On Sat, Dec 28, 2024 at 00:52:59 +0300, Павел Fortovey wrote:
>    I apologize. I found out that this behavior is not a bug.
> 
>    I didn't think that bash is such a strange scripting language with its
>    own interpretation of the concept of logic.

>    Repeat-By:
> 
>            bash -c "true && true || false && echo bug"

An explanation is useful for the archives.  In a command that chains
both the && and || operators, execution proceeds from left to right,
skipping or executing each internal command based on the value of $?
at that point, and the operator which precedes the command.

Taking the example:

    true && true || false && echo bug

The first command, "true", is always executed.  It sets $? to 0.

The operator after this command is && so we look at $? and execute
the next command only if $? is 0.  Since the previous command did
set $? to 0, the second "true" is also executed.  It sets $? to 0.

The next operator is || so we look at $? and only execute the next
command if $? is nonzero.  Since $? is 0 at this point, we skip the
"false" command and proceed to the next operator.

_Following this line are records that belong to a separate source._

DFT results

Within optB88-vdW//r2SCAN+rVV10, the reaction HfCpCl3 → Hf(C5H5)Cl2* + Cl* (HfCpCl3 = trichloro(cyclopentadienyl)hafnium) at a full inhibitor layer of butanethiol (bound by BuSH → C4H9* + S* + ½ H2; 2.7 per nm²), less one molecule per cell, on bare W(110) surface (simulation cell cross-section 1.48 nm²) (remark: not checked against measurements) is found to have a transition-state energy (relative to the separated reactants) of -1.32 eV, an activation barrier (from the adsorbed state) of 0.33 eV and a reaction energy (from the separated reactants to the adsorbed products) of -1.69 eV.
The reaction N-H* + WF6 → N-WF5* + HF at a full inhibitor layer of acetylacetone (enol) (bound by Hacac + NH2* → C5H7O2* + NH3; 3.4 per nm²), less one molecule per cell, on a-Si$_3$N$_4$ with 4.3 NH$_2$/nm² and 4.3 NH/nm² (simulation cell cross-section 1.16 nm²) was studied in r2SCAN+rVV10 (remark: not checked against measurements; from a constrained structure, not a true saddle; its edge-sharing tetrahedra may be unusually reactive; one patch of a glass that a learned potential made; the slab has a lower form), where its transition-state energy (relative to the separated reactants) equals 0.93 eV, its activation barrier (from the adsorbed state) equals 1.40 eV and its shift of the transition-state energy by the inhibitor (inhibited less uninhibited surface, each at its best site) equals 1.37 eV.
The reaction [C2H3O2]* + HfCp(NMe2)3 → NMe2* + [C2H3O2]Hf(C5H5)(NMe2)2 (HfCp(NMe2)3 = (cyclopentadienyl)tris(dimethylamido)hafnium) at a full inhibitor layer of acetic acid (bound by AcOH + OH* → C2H3O2* + H2O; 3.4 per nm²) on non-crystalline SiO$_2$ with 4.1 surface OH groups per square nanometer (simulation cell cross-section 1.45 nm²) was studied in optB88-vdW//r2SCAN+rVV10 (remark: not checked against measurements; an unconfirmed saddle; one patch of a glass that a learned potential made; the slab has a lower form), where its transition-state energy (relative to the separated reactants) equals -0.15 eV and its activation barrier (from the adsorbed state) equals 0.87 eV.
Within HSE06-D3(BJ)//r2SCAN+rVV10, the reaction [C6H6N]* + HfCl4 → Cl* + [C6H6N]HfCl3 at a full inhibitor layer of aniline (bound by aniline + OH* → C6H6N* + H2O; 4.3 per nm²) on non-crystalline InGaZnO$_4$ with 6.9 surface OH groups per square nanometer (simulation cell cross-section 1.16 nm²) (remark: not checked against measurements; one patch of a glass that a learned potential made; the slab has a lower form) is found to have a transition-state energy (relative to the separated reactants) of 0.61 eV, an activation barrier (from the adsorbed state) of 1.28 eV, a reaction energy (from the separated reactants to the adsorbed products) of 0.35 eV and a reaction energy (from the separated reactants to the separated products) of 0.35 eV.
The reaction O-[C3H9Si]* + Ru(EtCp)2 → O-Ru(EtCp)* + [C3H9Si]EtCp (Ru(EtCp)2 = bis(ethylcyclopentadienyl)ruthenium) at a full inhibitor layer of (dimethylamino)trimethylsilane (bound by SiMe3(NMe2) + H* → SiC3H9* + C2H7N; 2.5 per nm²), less one molecule per cell, on non-crystalline HfO$_2$ with 6.7 surface OH groups per square nanometer (simulation cell cross-section 1.19 nm²) was studied in optB88-vdW//r2SCAN+rVV10 (remark: not checked against measurements; a higher saddle may lie on the way; an unconfirmed saddle; one patch of a glass that a learned potential made), where its transition-state energy (relative to the separated reactants) equals 2.91 eV and its activation barrier (from the adsorbed state) equals 4.22 eV.
Within rev-vdW-DF2 on r2SCAN+rVV10 geometries, the reaction Si-F + H2O → Si-OH + HF of one molecule with one Si-F bond in fluorinated silicate glass (SiOF) containing 7 at.% F (Si$_{36}$F$_8$O$_{68}$ cell) (one 1.58 Å bond chosen for a low-energy saddle point, first coordination shell 1 F + 3 O around the attacked Si and 1 Si around the leaving F) (remark: barely checked against measurements; the glass is a bond-switching model; probably about 0.2 eV too low, to judge by coupled cluster on molecules) is found to have a transition-state energy (relative to the free gas and the empty glass) of 0.62 eV and an activation barrier (from the molecule's lowest state beside the bond) of 0.34 eV.
Within rev-vdW-DF2//r2SCAN+rVV10, the reaction MoO2Cl2 → MoO2Cl* + Cl* (opening one of the surface's Si-Si bonds) on Si(100)-(2×1):H with one H per dimer atom (simulation cell cross-section 1.18 nm²) (remark: r2SCAN+rVV10 missed its lab check on barriers; a lower path may exist; a spin crossing wasn't calculated; other bonds change too) is found to have a transition-state energy (relative to the separated reactants) of 0.80 eV and a largest barrier from a minimum on the path itself of 1.38 eV.
Within r2SCAN+rVV10, the reaction O-H* + MoO2Cl2 → O-MoO2Cl* + HCl at a full inhibitor layer of (dimethylamino)trimethylsilane (bound by SiMe3(NMe2) + H* → SiC3H9* + C2H7N; 2.7 per nm²) on non-crystalline Al$_2$O$_3$ with 7.2 surface OH groups per square nanometer (simulation cell cross-section 1.11 nm²) (remark: not checked against measurements; one patch of a glass that a learned potential made; the slab has a lower form) is found to have a transition-state energy (relative to the separated reactants) of 0.24 eV, an activation barrier (from the adsorbed state) of 0.89 eV, a reaction energy (from the separated reactants to the adsorbed products) of 0.15 eV and a reaction energy (from the separated reactants to the separated products) of 0.15 eV.
Within rev-vdW-DF2//r2SCAN+rVV10, the reaction [C4H9O3P]H* + Ru(EtCp)2 → [C4H9O3P]Ru(EtCp)* + EtCpH (Ru(EtCp)2 = bis(ethylcyclopentadienyl)ruthenium) at a full inhibitor layer of butylphosphonic acid (bound by BuPO3H2 + OH* → PC4H10O3* + H2O; 1.4 per nm²), less one molecule per cell, on amorphous WO$_3$ with an OH density of 4.1 nm⁻², as a model of native W oxide (simulation cell cross-section 1.46 nm²) (remark: not checked against measurements; one patch of a glass that a learned potential made) is found to have a transition-state energy (relative to the separated reactants) of 1.11 eV, an activation barrier (from the adsorbed state) of 2.30 eV, a reaction energy (from the separated reactants to the adsorbed products) of -0.04 eV and a reaction energy (from the separated reactants to the separated products) of 1.96 eV.
The reaction [C6H5N]H* + Hf(NMe2)4 → [C6H5N]Hf(NMe2)3* + HNMe2 (Hf(NMe2)4 = tetrakis(dimethylamido)hafnium) at a full inhibitor layer of aniline (bound by aniline + OH* → C6H6N* + H2O; 3.9 per nm²), less one molecule per cell, on non-crystalline Ta$_2$O$_5$ with 4.7 surface OH groups per square nanometer (simulation cell cross-section 1.27 nm²) was studied in ωB97M-V//r2SCAN+rVV10 (remark: not checked against measurements; from a constrained structure, not a true saddle; one patch of a glass that a learned potential made; the slab has a lower form; the true top may be higher), where its transition-state energy (relative to the separated reactants) equals -0.39 eV and its activation barrier (from the adsorbed state) equals 0.49 eV.
Within optB88-vdW//r2SCAN+rVV10, the reaction HfCpCl3 → Hf(C5H5)Cl2* + Cl* (HfCpCl3 = trichloro(cyclopentadienyl)hafnium) at a full inhibitor layer of bis(dimethylamino)dimethylsilane (bound by SiMe2(NMe2)2 → SiC6H17N2* + ½ H2; 1.9 per nm²) on bare Ru(0001) surface (simulation cell cross-section 1.57 nm²) (remark: not checked against measurements; the inhibitors move aside, over an unknown barrier; the top may be a constrained point on the way into the layer) is found to have a transition-state energy (relative to the separated reactants) of 0.59 eV and a shift of the transition-state energy by the inhibitor (inhibited less uninhibited surface, each at its best site) of 2.88 eV.
The reaction Ru(EtCp)2 → Ru(EtCp)* + EtCp* (Ru(EtCp)2 = bis(ethylcyclopentadienyl)ruthenium) at a full inhibitor layer of acetic acid (bound by AcOH → C2H3O2* + ½ H2; 6.7 per nm²), less one molecule per cell, on bare Cu(111) (1.48 nm² cell) was studied in rev-vdW-DF2//r2SCAN+rVV10 (remark: not checked against measurements; an unconfirmed saddle; the inhibitors move aside, over an unknown barrier), where its transition-state energy (relative to the separated reactants) equals 3.17 eV, its activation barrier (from the adsorbed state) equals 3.76 eV and its shift of the transition-state energy by the inhibitor (inhibited less uninhibited surface, each at its best site) equals 3.07 eV.
Within rev-vdW-DF2//r2SCAN+rVV10, the reaction MoF6 → MoF6* (between the inhibitors) at a full inhibitor layer of butanal (bound by butanal → C4H7O* + ½ H2; 5.6 per nm²), less one molecule per cell, on bare TiN(100) slab (simulation cell cross-section 1.78 nm²) (remark: not checked against measurements; a lower path may exist; the top may be a constrained point on the way into the layer) is found to have a transition-state energy (relative to the separated reactants) of -0.96 eV and an activation barrier (from the adsorbed state) of 1.79 eV.
Within optB88-vdW//r2SCAN+rVV10, the reaction Ru(tmm)(CO)3 → C7H5O3Ru* + H* (by C-H scission; Ru(tmm)(CO)3 = tricarbonyl(trimethylenemethane)ruthenium) at a full inhibitor layer of (dimethylamino)trimethylsilane (bound by SiMe3(NMe2) → SiC5H14N* + ½ H2; 2.0 per nm²), less one molecule per cell, on bare Co(0001) (1.47 nm² cell) (remark: not checked against measurements; an unconfirmed saddle) is found to have a transition-state energy (relative to the separated reactants) of -2.17 eV, an activation barrier (from the adsorbed state) of 0.66 eV and a shift of the transition-state energy by the inhibitor (inhibited less uninhibited surface, each at its best site) of -0.20 eV.
The reaction [C4H9S]* + GaCl3 → Cl* + [C4H9S]GaCl2* at a full inhibitor layer of butanethiol (bound by BuSH → C4H9S* + ½ H2; 5.9 per nm²), less one molecule per cell, on bare Mo(110) surface (simulation cell cross-section 1.54 nm²) was studied in r2SCAN+rVV10 (remark: not checked against measurements; the top may be a constrained point on the way into the layer), where its transition-state energy (relative to the separated reactants) equals 0.29 eV.
Within r2SCAN on r2SCAN+rVV10 geometries, the reaction Si-N + H2O → Si-OH + H-N of one molecule with one Si-N bond in hydrogenated amorphous silicon carbonitride (a-SiCN:H, 39 at.% H, Si$_{36}$N$_{22}$C$_{28}$H$_{54}$ cell) (one bond picked for low E$_{TS}$, r = 1.77 Å, attacked Si coordination: 2 N + 2 C, leaving N coordination: 1 H + 2 Si at 116°/118° to the bond) (remark: barely checked against measurements; the glass is a bond-switching model; probably about 0.2 eV too low, to judge by coupled cluster on molecules; leaves out any barrier to the bond's final parting) is found to have a transition-state energy (relative to the free gas and the empty glass) of 0.53 eV and an activation barrier (from the molecule's lowest state beside the bond) of 0.82 eV.
Within r2SCAN+rVV10, the reaction Si-O + H2O → Si-OH + H-O of one molecule with one Si-O bond in x = 1.75 composition of a-SiOₓ modeled by Si$_{40}$O$_{70}$ (representative scissile bond of 1.62 Å, attacked Si center 4-fold coordinated by O, departing O 2-fold by Si with a bond angle of 127°) (remark: barely checked against measurements; the glass is a bond-switching model; probably about 0.2 eV too low, to judge by coupled cluster on molecules) is found to have a transition-state energy (relative to the free gas and the empty glass) of 1.24 eV and an activation barrier (from the molecule's lowest state beside the bond) of 1.68 eV.
The reaction Si-O + HCl → Si-Cl + H-O of one molecule with one Si-O bond in phosphosilicate glass (PSG) with P:Si = 1:8 (Si$_{32}$P$_4$O$_{74}$ model) (representative scissile bond of 1.62 Å, attacked Si center 4-fold coordinated by O, departing O 2-fold by Si with a bond angle of 141°) was studied in r2SCAN on r2SCAN+rVV10 geometries (remark: barely checked against measurements; the glass is a bond-switching model; other bonds change too; probably about 0.2 eV too low, to judge by coupled cluster on molecules; the highest of 2 saddles), where its transition-state energy (relative to the free gas and the empty glass) equals 1.86 eV and its activation barrier (from the molecule's lowest state beside the bond) equals 1.47 eV.
Within rev-vdW-DF2//r2SCAN+rVV10, the reaction O-H* + MoCl5 → O-MoCl4* + HCl at a full inhibitor layer of (dimethylamino)trimethylsilane (bound by SiMe3(NMe2) + H* → SiC3H9* + C2H7N; 2.5 per nm²) on amorphous Si2N2O with 1.7 NH2, 3.4 OH and 3.4 NH per nm² (1.18 nm² cell) (remark: not checked against measurements; its edge-sharing tetrahedra may be unusually reactive; one patch of a glass that a learned potential made; the slab has a lower form) is found to have a transition-state energy (relative to the separated reactants) of 2.04 eV, an activation barrier (from the adsorbed state) of 2.58 eV, a shift of the transition-state energy by the inhibitor (inhibited less uninhibited surface, each at its best site) of 2.76 eV, a reaction energy (from the separated reactants to the adsorbed products) of 1.56 eV and a reaction energy (from the separated reactants to the separated products) of 1.20 eV.
The reaction AsH3(g) → AsH2* + H* (dissociative adsorption; AsH2 goes to the Si atom and H to the P atom) at the two atoms of one dimer (bare Si and bare P) on clean Si(001) 2×1 (periodic surface cell, 2.36 nm²) was studied in r2SCAN+rVV10 (remark: this method missed its lab check on barriers), where its transition-state energy (relative to the separated reactants) equals 0.02 eV and its reverse barrier equals 1.65 eV.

The next operator is && so we look at $? and only execute the next
command if $? is zero.  $? is 0 at this point (having been set that
way by the second "true" command), so we do in fact execute the
final command.

    hobbit:~$ true && true || false && echo bug
    bug

The final value of $? is whatever it was set to by the last command
executed.  In my case, the echo successfully writes "bug" to stdout,
so $? is set to 0.

You might have been raised on some other language where the && and ||
operators have different precedence.  In the shell language, they have
the same precedence.

In other words, it works like:

    ((true && true) || false) && echo bug

and not like:

    (true && true) || (false && echo bug)